Our picks for teardrop campers for 2019
-Teardrop campers tend to be lightweight and a practical upgrade from a tent
-The campers invoke nostalgia for the olden days of sleeping under the stars, cooking outdoors, and becoming one with nature
Teardrop trailers are perfect for enjoying an elevated camping experience. Standard teardrop features include a double-sized mattress, outdoor cooking galley, and it’s easy towability, behind even a sedan.
Prices for teardrop campers can range greatly depending on the materials used, amenities included. Self-builds start at as little as $3,000.
So what’s available in the teardrop camper market, you ask? Let’s take a look.
Top teardrop campers for 2019
TAB Teardrop Camper by nuCamp, starting at $22,000
TAB features an indoor kitchen and seating area that converts into a bed. It has an entertainment system and the option to add air conditioning, an extra cabinet or a bathroom. It’s like the Rolls Royce of teardrop campers.
Mount Massive by Colorado Teardrops, starting at $21,500
Large enough to sleep four, the Mount Massive features an outdoor kitchen and an indoor table and sofa for eating. These convert into a Queen size bed and two bunk beds.
Self-build Ultimate Big Woody Camper, starting at $3,000
This teardrop camper is what you’d imagine if someone said a 1940’s teardrop camper refurbished. It features an outdoor kitchen and fridge (YAY!), side tables, outdoor lights, power wiring, double bed, overhead storage, and tv.
Escapod, starting at $16,500
The Escapod is your more hardcore offroad teardrop camper. It has a pass-through door, outdoor kitchen galley, insulated walls, fan, food preservation system, and all-terrain tires. Base Escapod is pretty bare but does offer a bike rack or rooftop tent for additional people.

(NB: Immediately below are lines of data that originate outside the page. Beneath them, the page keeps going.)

VNb$_{2}$Ta$_{2}$N$_{5}$ (space group P$\bar{6}$m2) / PET-OMAD-S (machine-learned potential) (remark: without LO-TO splitting) / highest-frequency Γ mode without LO–TO splitting: 624 cm⁻¹
Zr$_{3}$MgN (space group Pm$\bar{3}$m) / DFT (PBEsol) (remark: without LO-TO splitting) / highest-frequency Γ mode without LO–TO splitting: 543 cm⁻¹
Ni$_{4}$HfScSi$_{2}$ (space group Amm2) / DFT (PBEsol) (remark: without LO-TO splitting) / highest-frequency Γ mode without LO–TO splitting: 433 cm⁻¹
Ag$_{2}$BeGeO$_{4}$ (space group I$\bar{4}$) / SevenNet-0 (machine-learned potential) (remark: without LO-TO splitting) / highest-frequency Γ mode without LO–TO splitting: 750 cm⁻¹
InGaAl3Sb5 (space group Cm) / PET-OMat-S+D3(BJ) (machine-learned potential) (remark: without LO-TO splitting) / highest-frequency Γ mode without LO–TO splitting: 322 cm⁻¹
C$_{24}$H$_{18}$N$_{6}$ (space group P$\bar{1}$), at a pressure of 1.5 GPa / r2SCAN+D3(BJ) (remark: without LO-TO splitting) / highest-frequency Γ mode without LO–TO splitting: 3293 cm⁻¹
TiTaBa$_{2}$O$_{6}$ (space group P4/mmm) / hybrid DFT (HSE06) (remark: without LO-TO splitting) / highest-frequency Γ mode without LO–TO splitting: 601 cm⁻¹
Ga$_{6}$P$_{4}$SbAs (space group C222) / DFT (PBEsol) (remark: without LO-TO splitting) / highest-frequency Γ mode without LO–TO splitting: 357 cm⁻¹
GeC (space group P3m1) / GFN1-xTB (tight binding) (remark: without LO-TO splitting) / highest-frequency Γ mode without LO–TO splitting: 679 cm⁻¹
PdCoTi$_{6}$ (space group I4/mmm) / EAM (force field) (remark: without LO-TO splitting) / highest-frequency Γ mode without LO–TO splitting: 274 cm⁻¹
PbPt$_{5}$Ge (space group P4/mmm) / HISS (remark: without LO-TO splitting) / highest-frequency Γ mode without LO–TO splitting: 256 cm⁻¹
TaHfAlO$_{6}$ (space group P4$_{2}$nm) / MACE-MPA-0 (machine-learned potential) (remark: without LO-TO splitting) / highest-frequency Γ mode without LO–TO splitting: 807 cm⁻¹
wurtzite cadmium(II) oxide, uniaxial strain ∥ [11$\bar{2}$0]: -2% / AM05 (remark: without LO-TO splitting) / highest-frequency Γ mode without LO–TO splitting: 441 cm⁻¹ [expt.: unstrained CdO (rocksalt, Fm-3m): highest zone-centre phonon 262 cm⁻¹ (infrared measurements)]
Sn$_{4}$ZnFe$_{2}$ (space group R$\bar{3}$m) / DFT (PBEsol) (remark: not the ground state; without LO-TO splitting) / highest-frequency Γ mode without LO–TO splitting: 230 cm⁻¹
SnCuNi$_{3}$Ca$_{2}$Si (space group P3m1) / DFT (PBEsol) (remark: without LO-TO splitting) / highest-frequency Γ mode without LO–TO splitting: 297 cm⁻¹
Cu$_{5}$Co$_{2}$ (space group R$\bar{3}$m) / PET-OMat-S (machine-learned potential) (remark: without LO-TO splitting) / highest-frequency Γ mode without LO–TO splitting: 294 cm⁻¹
BaGa2Se2Te2 (space group Cccm) / PET-OMAD-S (machine-learned potential) (remark: without LO-TO splitting) / highest-frequency Γ mode without LO–TO splitting: 253 cm⁻¹
Li2Cu2O3 (space group I41/amd) / MACE-MPA-0 (machine-learned potential) (remark: without LO-TO splitting) / highest-frequency Γ mode without LO–TO splitting: 673 cm⁻¹
ZnAgCr$_{4}$S$_{8}$ (space group F$\bar{4}$3m) / PET-OMat-S (machine-learned potential) (remark: without LO-TO splitting) / highest-frequency Γ mode without LO–TO splitting: 379 cm⁻¹
C$_{32}$H$_{34}$N$_{2}$O$_{2}$S$_{2}$ (space group P$\bar{1}$), at a pressure of 1.5 GPa / r2SCAN+D3(BJ) (remark: without LO-TO splitting) / highest-frequency Γ mode without LO–TO splitting: 3238 cm⁻¹
Au2Cu2O3 (space group I41/amd) / MACE-MPA-0 (machine-learned potential) (remark: without LO-TO splitting) / highest-frequency Γ mode without LO–TO splitting: 515 cm⁻¹
Pt$_{4}$Zr$_{3}$Ti (space group Pmmm) / PET-OMat-S (machine-learned potential) (remark: without LO-TO splitting) / highest-frequency Γ mode without LO–TO splitting: 238 cm⁻¹
NiCu$_{3}$Nb$_{2}$ (space group P6$_{3}$/mmc) / MACE-MPA-0 (machine-learned potential) (remark: without LO-TO splitting) / highest-frequency Γ mode without LO–TO splitting: 320 cm⁻¹
Al$_{2}$Fe$_{5}$C$_{3}$ (space group R$\bar{3}$m) / SevenNet-l3i5 (machine-learned potential) (remark: without LO-TO splitting) / highest-frequency Γ mode without LO–TO splitting: 559 cm⁻¹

Teardrop campers are lightweight and easy to maneuver
Pika by Timberleaf, starting at $11,750
This one features doors on both sides and two sliding windows. It has an open kitchen, a double bed, and an insulated ceiling.

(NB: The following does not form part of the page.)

First-principles data

gallium nitride (GaN), Oᵢ, neutral charge state, defect density 1×10²⁰ cm⁻³ by PBEsol (partly with r2SCAN force constants) + T-matrix and Boltzmann transport (remark: the same calculation in r2SCAN missed its lab check; rough, as an atom is too loosely held to be harmonic) → phonon thermal conductivity normal to the c-axis at 300 K 98.1 W/(m K), lattice thermal conductivity along the c axis at 300 K 85.4 W/(m K)
4H-silicon carbide, Li_{Si}, 4H, Si(k) site, neutral charge state, 3 unpaired electrons, defect concentration 1×10²⁰ cm⁻³, directionally averaged by HSE06 (partly with r2SCAN force constants) + T-matrix and Boltzmann transport (remark: the same calculation in r2SCAN missed its lab check; leaves out scattering by the defect's spin or reorientation; the change in the bonds probably reaches beyond the atoms calculated; from a small supercell, whose images affect the defect strongly) → lattice thermal conductivity at 300 K with defect scattering from the mass difference only 391 W/(m K), κ_L (300 K, defect IFC perturbation only) 175 W/(m K)
beta-Ga2O3 (C2/m), P on O's site, threefold (two tetrahedral Ga neighbors) O site, charge -1, P relaxed off the site, no free-carrier scattering, 1e20 defects/cm³, averaged over directions by HSE06 (partly with r2SCAN force constants) + T-matrix and Boltzmann transport (remark: the same calculation in r2SCAN missed its lab check on dopants that give free carriers) → lattice thermal conductivity at 300 K with defect scattering from the mass difference only 16.1 W/(m K)
silicon (Si), Br_{Si}, +1 charge state, excluding phonon scattering by free carriers by HSE06 (partly with r2SCAN force constants) + T-matrix and Boltzmann transport (remark: the same calculation in r2SCAN missed its lab check on dopants that give free carriers; rough, as its electronic state depends on the k-points) → 300 K lattice thermal conductivity at a defect density of 1E17 cm-3 172 W/(m K), κ_L at 300 K with 1 × 10¹⁸ defects/cm³ 163 W/(m K), k_L (300 K, defect conc. 1e19 cm⁻³) 128 W/(m K), lattice heat conductivity for 1 × 10²⁰ defects per cubic centimetre at 300 K 63.9 W/(m K)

Oregon Trail’R FronTear, starting at $14,000
This camper features a front flip portion, which makes the cooking galley accessible outdoors, with the rear fenders serving as platforms for kitchen space or other working stations. There are many upgrade options available, including an additional table or tv.
Vintage Overland Trailers, starting at $12,500
Very lightweight at 600 pounds, can be towed by almost any regular car. Overland’s theme is minimalism, meaning no bathroom or galley.
Little Guy, starting at $28,999
This camper has a complete indoor kitchen, wet bath, and indoor dinette. Heater, hot water heater, pantry, air conditioning, and entertainment system.
They come in a wide variety starting from $3,000
Polydrop Trailer, starting at $9,000
This energy-conscious teardrop trailer features a solar system, heater, and thermostat complemented by thick insulation. It’s the off the grid teardrop camper.
Vistabule teardrop trailer, starting at $17,995
The Vistabule teardrop is for those that may be a little more claustrophobic in a small space. With four windows, two portholes, and pass-through doors, it’s hard to feel closed in.
Micro Minnie Winnebago, starting at $23,845
This trailer is enormous and takes camping amenities to a whole new level. It has a bathroom with shower, full indoor kitchen galley, a double bed along with bunk beds, a table, and sofa. This is quite the teardrop trailer.
Benefits and downsides of a teardrop camper
Teardrop campers are lightweight and easy to maneuver. No motor home 25 point turn shenanigans here. They are easy to park and easy to store. They are energy-efficient and cost-effective.
Teardrop campers do have their negatives. Due to their small size, they are not recommended for long trips. Quarters are tight, and the amenities are light.